Texas A&M terminated its agreement to host Confucius Institutes in April at the urging of Representatives Henry Cuellar (D-TX) and Michael McCaul (R-TX).

“These organizations are a threat to our nation’s security by serving as a platform for China’s intelligence collection and political agenda. We have a responsibility to uphold our American values of free expression, and to do whatever is necessary to counter any behavior that poses a threat to our democracy,” Cuellar and McCaul wrote in a letter to four Texas universities.

Senator Marco Rubio (R-FL) and Rep. Seth Moulton (D-MA) have also written to colleges in their states urging them to shut down the Confucius Institutes.

“There is mounting concern about the Chinese government’s increasingly aggressive attempts to use “Confucius Institutes” and other means to influence foreign academic institutions and critical analysis of China’s past history and present policies. Additionally, the PRC continues its efforts to interfere in multilateral institutions, threaten and intimidate rights defenders and their families, and impose censorship mechanisms on foreign publishers and social media companies,” Rubio wrote in his February letter.

“Confucius Institute instructors are almost always hired in China and trained by the Chinese Ministry of Education without any of the same employment and hiring protections that exist in the United States. Much more difficult to measure but no less insidious, however, is the self-censorship that often takes place in academic settings where there is a Chinese government presence in the form of a Confucius Institute,” Rubio charged, listing topics from Taiwan to Tiananmen Square that are suppressed at Confucius installations.

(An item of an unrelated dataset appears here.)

First-principles data

HfTiW2Mo2 (space group Imm2), on the lattice of HfZrW2Mo2; GGA-PBEsol; average nearest-neighbor distance ⟨d_NN⟩: 2.811 angstrom; average distance from the Ti site to its 16 nearest neighbors: 3.160 angstrom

“The Chinese government has been clear in its goal and purpose for creating and expanding Confucius Institutes throughout the country, namely to distort academic discourse on China, threaten and silence defenders of human rights, and create a climate intolerant of dissent or open discussion,” Moulton said in his letter to Tufts University and UMass Boston. He also sent the letter to 38 colleges in the Greater Boston area that do not have Confucius Institutes yet, as a warning against opening one.

When FBI Director Christopher Wray revealed in February that Confucius Institutes are under investigation as a possible security threat, Rachelle Peterson wrote at the Hill that it was time to get the “pernicious” Chinese government-sponsored schools out of all U.S. colleges.

“I spent a year and a half studying Confucius Institutes. I found they misled students about China’s history and pressured American scholars to keep quiet about China’s unsavory policies. The Chinese director of one Institute told me that if a student asked about Tiananmen Square, she would ‘show a picture and point out the beautiful architecture.’ Another stripped faculty doors of banners referencing Taiwan,” Peterson wrote.

Her suggestions for dealing with the problem included rescinding an absurd exemption from the Foreign Agents Registration Act (FARA) granted to the schools because they are supposedly engaged in purely academic activities, reducing federal funding to schools that accept Confucius Institute money, and strictly applying antidiscrimination laws so the Chinese government cannot control the staffing of the institutes.

“No other nation enjoys such direct access to American college classrooms,” Peterson told Deutsche Welle in April. “Confucius Institute classes are stocked with textbooks selected and paid for by the Chinese government and led by teachers vetted and hired by the Chinese government. It is inappropriate for a foreign power to have such control over a college course.”

The South China Morning Post credits Confucius Institutes with “giving China a soft power advantage” in Africa, where more than 50 such schools are teaching Mandarin Chinese to students who seek jobs with Chinese companies.

The SCMP describes one such school in Senegal that was funded with $2.5 million in Chinese government money. The costs of running the school and paying staff members are all covered by Beijing as well. Students are given Chinese names by their instructors, who also encourage them to embrace Chinese culture, history, and cuisine. A professor named Mahmoud Fall quoted in the article predicted that Chinese would soon be a more popular language in Africa than French, English, or other European languages dating back to the colonial era.

Asked if he was worried about China becoming a new colonial power, Fall replied: “This kind of cooperation is a win-win because it’s not cooperation that can be imposed by rules and regulations … you retain your freedom. It’s not based on domination. What you have with Chinese cooperation is the possibility to remain yourself, keeping your own heritage, conducting your own policies.”